Lady Chief Justice Carr has called for the establishment of a London dispute resolution committee to encourage guidance and developments within the area of alternative dispute resolution (ADR). We examine how this may impact family court proceedings.
Speaking at London International Dispute Week, Lady Carr suggested that courts, mediation and arbitration centres should work together. Moreover, Lady Carr outlined her expectations that the Law Commission’s proposed reforms of the 1996 Arbitration Act will be revived. This comes after the ruling in Churchill v Merthyr Tydfil, whereby the Court of Appeal gave courts powers to mandate ADR. Lady Carr pointed to the expectation that ‘judges are increasingly likely to be called upon…to consider whether to mandate the use of ADR’. The consideration, therefore, has to be which forms of dispute resolution to mandate to assist these developments.

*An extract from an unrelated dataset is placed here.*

536, "symmetry": "B2", "area_percent_of_strongest": 8, "kinetic_energy_and_motion": "O 84%; stretches Ga–O"}, {"frequency_cm-1": 536, "symmetry": "A1", "area_percent_of_strongest": 45, "kinetic_energy_and_motion": "O 83%, Ga 17%; stretches Ga–O"}, {"frequency_cm-1": 537, "symmetry": "A2", "area_percent_of_strongest": 5, "kinetic_energy_and_motion": "O 83%, Ga 16%; stretches Ga–O"}, {"frequency_cm-1": 540, "symmetry": "A2", "area_percent_of_strongest": "<1", "kinetic_energy_and_motion": "O 81%, Ga 17%; stretches Ga–O"}, {"frequency_cm-1": 542, "symmetry": "A1", "area_percent_of_strongest": 100, "kinetic_energy_and_motion": "O 85%; stretches Ga–O"}, {"frequency_cm-1": 550, "symmetry": "B1", "area_percent_of_strongest": 7, "kinetic_energy_and_motion": "O 81%, Ga 19%; stretches Ga–O"}, {"frequency_cm-1": 551, "symmetry": "A1", "area_percent_of_strongest": 4, "kinetic_energy_and_motion": "O 81%, Ga 18%; stretches Ga–O"}, {"frequency_cm-1": 555, "symmetry": "A2", "area_percent_of_strongest": 7, "kinetic_energy_and_motion": "O 84%, Ga 16%; stretches Ga–O"}, {"frequency_cm-1": 557, "symmetry": "B2", "area_percent_of_strongest": 3, "kinetic_energy_and_motion": "O 85%, Ga 15%; stretches Ga–O"}, {"frequency_cm-1": 561, "symmetry": "A2", "area_percent_of_strongest": "<1", "kinetic_energy_and_motion": "O 86%; stretches Ga–O"}, {"frequency_cm-1": 564, "symmetry": "B1", "area_percent_of_strongest": "<1", "kinetic_energy_and_motion": "O 84%; stretches Ga–O"}, {"frequency_cm-1": 574, "symmetry": "B2", "area_percent_of_strongest": 2, "kinetic_energy_and_motion": "O 87%; stretches Ga–O"}, {"frequency_cm-1": 579, "symmetry": "B1", "area_percent_of_strongest": 8, "kinetic_energy_and_motion": "O 87%; stretches Ga–O"}, {"frequency_cm-1": 580, "symmetry": "A1", "area_percent_of_strongest": 24, "kinetic_energy_and_motion": "O 88%; stretches Ga–O"}, {"frequency_cm-1": 580, "symmetry": "B2", "area_percent_of_strongest": 7, "kinetic_energy_and_motion": "O 81%, Ga 19%; stretches Ga–O"}, {"frequency_cm-1": 588, "symmetry": "A2", "area_percent_of_strongest": "<1", "kinetic_energy_and_motion": "O 84%, Ga 15%; stretches Ga–O"}, {"frequency_cm-1": 589, "symmetry": "A1", "area_percent_of_strongest": 65, "kinetic_energy_and_motion": "O 85%; stretches Ga–O"}, {"frequency_cm-1": 603, "symmetry": "A2", "area_percent_of_strongest": "<1", "kinetic_energy_and_motion": "O 85%; stretches Ga–O"}, {"frequency_cm-1": 605, "symmetry": "B2", "area_percent_of_strongest": 3, "kinetic_energy_and_motion": "O 90%; stretches Ga–O"}, {"frequency_cm-1": 610, "symmetry": "A1", "area_percent_of_strongest": 6, "kinetic_energy_and_motion": "O 91%; stretches Ga–O"}, {"frequency_cm-1": 611, "symmetry": "B1", "area_percent_of_strongest": 1, "kinetic_energy_and_motion": "O 86%; stretches Ga–O"}, {"frequency_cm-1": 617, "symmetry": "A2", "area_percent_of_strongest": 1, "kinetic_energy_and_motion": "O 82%, Ga 18%; stretches Ga–O"}, {"frequency_cm-1": 617, "symmetry": "B1", "area_percent_of_strongest": 3, "kinetic_energy_and_motion": "O 90%; stretches Ga–O"}, {"frequency_cm-1": 620, "symmetry": "B2", "area_percent_of_strongest": 4, "kinetic_energy_and_motion": "O 85%, Ga 15%; stretches Ga–O"}, {"frequency_cm-1": 624, "symmetry": "A2", "area_percent_of_strongest": "<1", "kinetic_energy_and_motion": "O 88%; stretches Ga–O"}, {"frequency_cm-1": 626, "symmetry": "B2", "area_percent_of_strongest": 2, "kinetic_energy_and_motion": "O 84%, Ga 15%; stretches Ga–O"}, {"frequency_cm-1": 627, "symmetry": "A1", "area_percent_of_strongest": 6, "kinetic_energy_and_motion": "O 89%; stretches Ga–O"}, {"frequency_cm-1": 631, "symmetry": "B1", "area_percent_of_strongest": 1, "kinetic_energy_and_motion": "O 87%; stretches Ga–O"}, {"frequency_cm-1": 638, "symmetry": "A1", "area_percent_of_strongest": 1, "kinetic_energy_and_motion": "O 88%; stretches Ga–O"}, {"frequency_cm-1": 655, "symmetry": "B2", "area_percent_of_strongest": 1, "kinetic_energy_and_motion": "O 89%; stretches Ga–O"}, {"frequency_cm-1": 659, "symmetry": "A2", "area_percent_of_strongest": 2, "kinetic_energy_and_motion": "O 87%; stretches Ga–O"}, {"frequency_cm-1": 660, "symmetry": "B2", "area_percent_of_strongest": 2, "kinetic_energy_and_motion": "O 91%; stretches Ga–O"}, {"frequency_cm-1": 661, "symmetry": "A1", "area_percent_of_strongest": "<1", "kinetic_energy_and_motion": "O 92%; stretches Ga–O"}, {"frequency_cm-1": 661, "symmetry": "B1", "area_percent_of_strongest": "<1", "kinetic_energy_and_motion": "O 92%; stretches Ga–O"}, {"frequency_cm-1": 672, "symmetry": "A2", "area_percent_of_strongest": "<1", "kinetic_energy_and_motion": "O 89%; stretches Ga–O"}, {"frequency_cm-1": 682, "symmetry": "B1", "area_percent_of_strongest": 1, "kinetic_energy_and_motion": "O 89%; stretches Ga–O"}, {"frequency_cm-1": 682, "symmetry": "A1", "area_percent_of_strongest": 4, "kinetic_energy_and_motion": "O 90%; stretches Ga–O"}, {"frequency_cm-1": 699, "symmetry": "B1", "area_percent_of_strongest": "<1", "kinetic_energy_and_motion": "O 89%; stretches Ga–O"}, {"frequency_cm-1": 711, "symmetry": "A2", "area_percent_of_strongest": "<1", "kinetic_energy_and_motion": "O 92%; stretches Ga–O"}, {"frequency_cm-1": 718, "symmetry": "A1", "area_percent_of_strongest": 2, "kinetic_energy_and_motion": "O 94%; stretches Ga–O"}, {"frequency_cm-1": 718, "symmetry": "B1", "area_percent_of_strongest": "<1", "kinetic_energy_and_motion": "O 93%; stretches Ga–O"}, {"frequency_cm-1": 720, "symmetry": "B2", "area_percent_of_strongest": "<1", "kinetic_energy_and_motion": "O 89%; stretches Ga–O"}, {"frequency_cm-1": 730, "symmetry": "A2", "area_percent_of_strongest": 5, "kinetic_energy_and_motion": "O 92%; stretches Ga–O"}, {"frequency_cm-1": 731, "symmetry": "B2", "area_percent_of_strongest": "<1", "kinetic_energy_and_motion": "O 92%; stretches Ga–O"}, {"frequency_cm-1": 746, "symmetry": "B2", "area_percent_of_strongest": "<1", "kinetic_energy_and_motion": "O 94%; stretches Ga–O"}, {"frequency_cm-1": 747, "symmetry": "A1", "area_percent_of_strongest": "<1", "kinetic_energy_and_motion": "O 94%; stretches Ga–O"}, {"frequency_cm-1": 753, "symmetry": "A2", "area_percent_of_strongest": 1, "kinetic_energy_and_motion": "O 93%; stretches Ga–O"}, {"frequency_cm-1": 754, "symmetry": "B1", "area_percent_of_strongest": "<1", "kinetic_energy_and_motion": "O 94%; stretches Ga–O"}, {"frequency_cm-1": 755, "symmetry": "A1", "area_percent_of_strongest": "<1", "kinetic_energy_and_motion": "O 95%; stretches Ga–O"}, {"frequency_cm-1": 758, "symmetry": "A2", "area_percent_of_strongest": 1, "kinetic_energy_and_motion": "O 93%; stretches Ga–O"}, {"frequency_cm-1": 762, "symmetry": "B2", "area_percent_of_strongest": "<1", "kinetic_energy_and_motion": "O 94%; stretches Ga–O"}, {"frequency_cm-1": 764, "symmetry": "B1", "area_percent_of_strongest": "<1", "kinetic_energy_and_motion": "O 92%; stretches Ga–O"}], "optical_modes_by_where_symmetry_allows_them": {"Raman": "42A2", "Raman and infrared": "41A1 + 41B1 + 41B2"}, "mean_electronic_permittivity": 3.29}, "structure": {"cell": {"a": 10.329, "b": 7.727, "c": 9.133}, "sites": [["Ca", "4a", 0.1144, 0.0027, 0], ["Ca", "4a", 0.1796, 0.4933, 0.0482], ["Ga", "4a", 0.094, 0.6853, 0.6717], ["Ga", "4a", 0.1166, 0.2838, 0.6729], ["Ga", "4a", 0.129, 0.6917, 0.3448], ["Ga", "4a", 0.1517, 0.2399, 0.3458], ["O", "4a", 0.0314, 0.4764, 0.6081], ["O", "4a", 0.0423, 0.2404, 0.8529], ["O", "4a", 0.047, 0.1729, 0.1944], ["O", "4a", 0.0921, 0.1338, 0.5157], ["O", "4a", 0.1798, 0.6578, 0.8443], ["O", "4a", 0.1974, 0.4706, 0.3193], ["O", "4a", 0.2058, 0.7455, 0.5223], ["O", "4a", 0.2037, 0.7946, 0.1789]], "relaxed_in": "r²SCAN", "starting_structure": "a measured one from the Crystallography Open Database"}, "ground_state": {"method": "r²SCAN", "program": "dft", "energy_above_hull_meV_per_atom": 0, "magnetic_order": "none"}, "notes_on_the_results": {"notes": ["The line at 589 cm⁻¹ is 65% as strong as the strongest, so the calculation's error could make them change places.", "In the vibration at 542 cm⁻¹, with the largest move of an atom taken as 0.1 Å, the first-order changes of length include −0.04 to +0.09 Å for Ga–O (1.82 to 1.88 Å long, and changing most at 1.85) and −0.08 to +0.03 Å for Ca–O (2.26 to 2.65 Å long, and changing most at 2.26).", "For the three strongest lines, the sites with at least 15% of the kinetic energy are: O5 (40%) and O2 (24%) in the A1 line at 542 cm⁻¹; O3 (32%) and O2 (23%) in the A1 line at 589 cm⁻¹; O2 (26%) and O4 (18%) in the A1 line at 536 cm⁻¹. An element's sites are numbered in the structure's order.", "Polar modes are given at their transverse frequencies, with only the Raman area that is scattered within about 15 cm⁻¹ of those. Their longitudinal and oblique waves scatter at other frequencies, up to 792 cm⁻¹, and are left out of the lines, the total and the shares."]}, "run_times": {"this_property": ["r²SCAN DFPT Γ-point phonons, permittivity and Born charges with their ground state (56 atoms, 3×3×3 k-mesh, further k-points of its own for the field's response): 15 min on 16 vCPUs (Intel Xeon).", "r²SCAN DFPT Raman tensors and χ⁽²⁾ with their ground state (56 atoms, 2×2×2 k-mesh, 3×3×3 k-mesh for the density and further k-points of its own for the field's response): 9.4 min on 16 vCPUs (AMD EPYC).", "Together these used 6.4 vCPU-hours."]}}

0.6584, 0.5153, 0.935], ["O", 0.798, 0.8959, 0.8486], ["O", 0.8864, 0.0931, 0.7763], ["O", 0.1992, 0.3051, 0.7516], ["Hf", 0.3504, 0.5481, 0.8981], ["O", 0.3317, 0.1425, 0.6406], ["Hf", 0.1768, 0.1464, 0.7212], ["Hf", 0.1611, 0.5371, 0.8305], ["O", 0.8049, 0.8446, 0.7323], ["O", 0.1822, 0.846, 0.9652], ["O", 0.7796, 0.6808, 0.7891], ["Hf", 0.3173, 0.8354, 0.9378], ["O", 0.6616, 0.9616, 0.6952], ["O", 0.3564, 0.3892, 0.7972], ["O", 0.6253, 0.4224, 0.7599], ["O", 0.6089, 0.6253, 0.8364], ["Hf", 0.1679, 0.1978, 0.795], ["Hf", 0.7255, 0.5016, 0.6675], ["Hf", 0.7971, 0.0271, 0.7351], ["O", 0.4149, 0.7663, 0.9009], ["Hf", 0.7483, 0.6447, 0.7472], ["O", 0.6604, 0.8201, 0.6405], ["Hf", 0.7424, 0.71, 0.8727], ["Hf", 0.13, 0.637, 0.663], ["O", 0.175, 0.986, 0.6969], ["O", 0.8672, 0.2396, 0.6938], ["O", 0.5009, 0.0095, 0.9637], ["O", 0.5087, 0.4983, 0.9629], ["O", 0.375, 0.1759, 0.7361], ["O", 0.1123, 0.4638, 0.6862]]}, "definitions": "The barrier for holes is the channel's valence edge less the insulator's, and that for electrons is the insulator's conduction edge less the channel's. By our own rule, the glass's valence edge passes over one filled level for every 20 anions, which in oxides usually puts it 0.2 to 0.7 eV under the highest, and with nitrogen can put it further. Its conduction edge passes over up to as many empty levels that are spread over fewer than ten atoms.", "run_times": ["r²SCAN and HSE06 on the channel's crystal in our DFT code (8 atoms): 8 s on 16 vCPUs (Intel Xeon).", "melt, quench and vibrations of the glass with PET-MAD, 6 runs (106 atoms): 1,720 to 1,969 s each on 4 vCPUs (AMD EPYC).", "r²SCAN relaxation of the glass in our DFT code, 6 runs (106 atoms): 198 to 349 s each on 16 vCPUs (AMD EPYC, Intel Xeon).", "levels of the glass in our DFT code, once with HSE06 and twice with dielectric-dependent PBE0, 6 runs (106 atoms): 651 to 879 s each on 16 vCPUs (AMD EPYC, Intel Xeon).", "melt and quench of the insulator on the channel with PET-MAD, 10 runs (286 atoms): 740 to 1,681 s each on 16 vCPUs (AMD EPYC, Intel Xeon).", "r²SCAN relaxation of the stack in our DFT code, 10 runs (382 atoms): 349 to 724 s each on 16 vCPUs (AMD EPYC, Intel Xeon)."]}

One must also consider this development in the context of the increasing move towards non-court dispute resolution in the family courts. NA v LA has been assessed as a ‘paradigm case’ where a judge directed a divorcing couple to use non-court resolution under new procedure rules. Exercising the new powers outlined in the Family Procedure Rules part 3 and 28 and brought into effect on April 29, 2024, the court was able to use its own initiative to give directions over non-court dispute resolution. Equally, the powers now outline that the parties’ agreement is no longer required for adjournment to explore non-court resolution. Nicholas Allen KC, sitting as a deputy High Court judge, suggested that the court has a duty to consider non-court dispute resolution, labelling it ‘appropriate’ and ‘to the emotional and financial benefit as well as to the benefit of their children’ when discussing the potential impact upon the parties. One can witness a movement towards incorporating the FPR through the continuous evaluation of alternative methods to resolve an issues. This is clearly reflected in Lady Carr’s recognition that all legal professionals should be working towards integrating such methods of resolution.
It is necessary that, alongside Lady Carr’s comments, judiciary and legal practitioners should become familiar with emerging forms of alternative dispute resolution and consider their application dependent on the suitability for their specific circumstances. As outlined by Lady Carr, ‘judges will need to be familiar with the different forms and their features, so that they can properly assess which is best suited.’ Family courts have historically underutilised ADR, but the personal nature of the family court system could surely benefit from integrating practices that encourage collaboration and avoid protracted proceedings that may only work to damage the family, and particularly children. If legal practitioners aim towards the integration of the resolution forms outlined, namely negotiation, arbitration and litigation, we may witness further developments of this nature in the family court.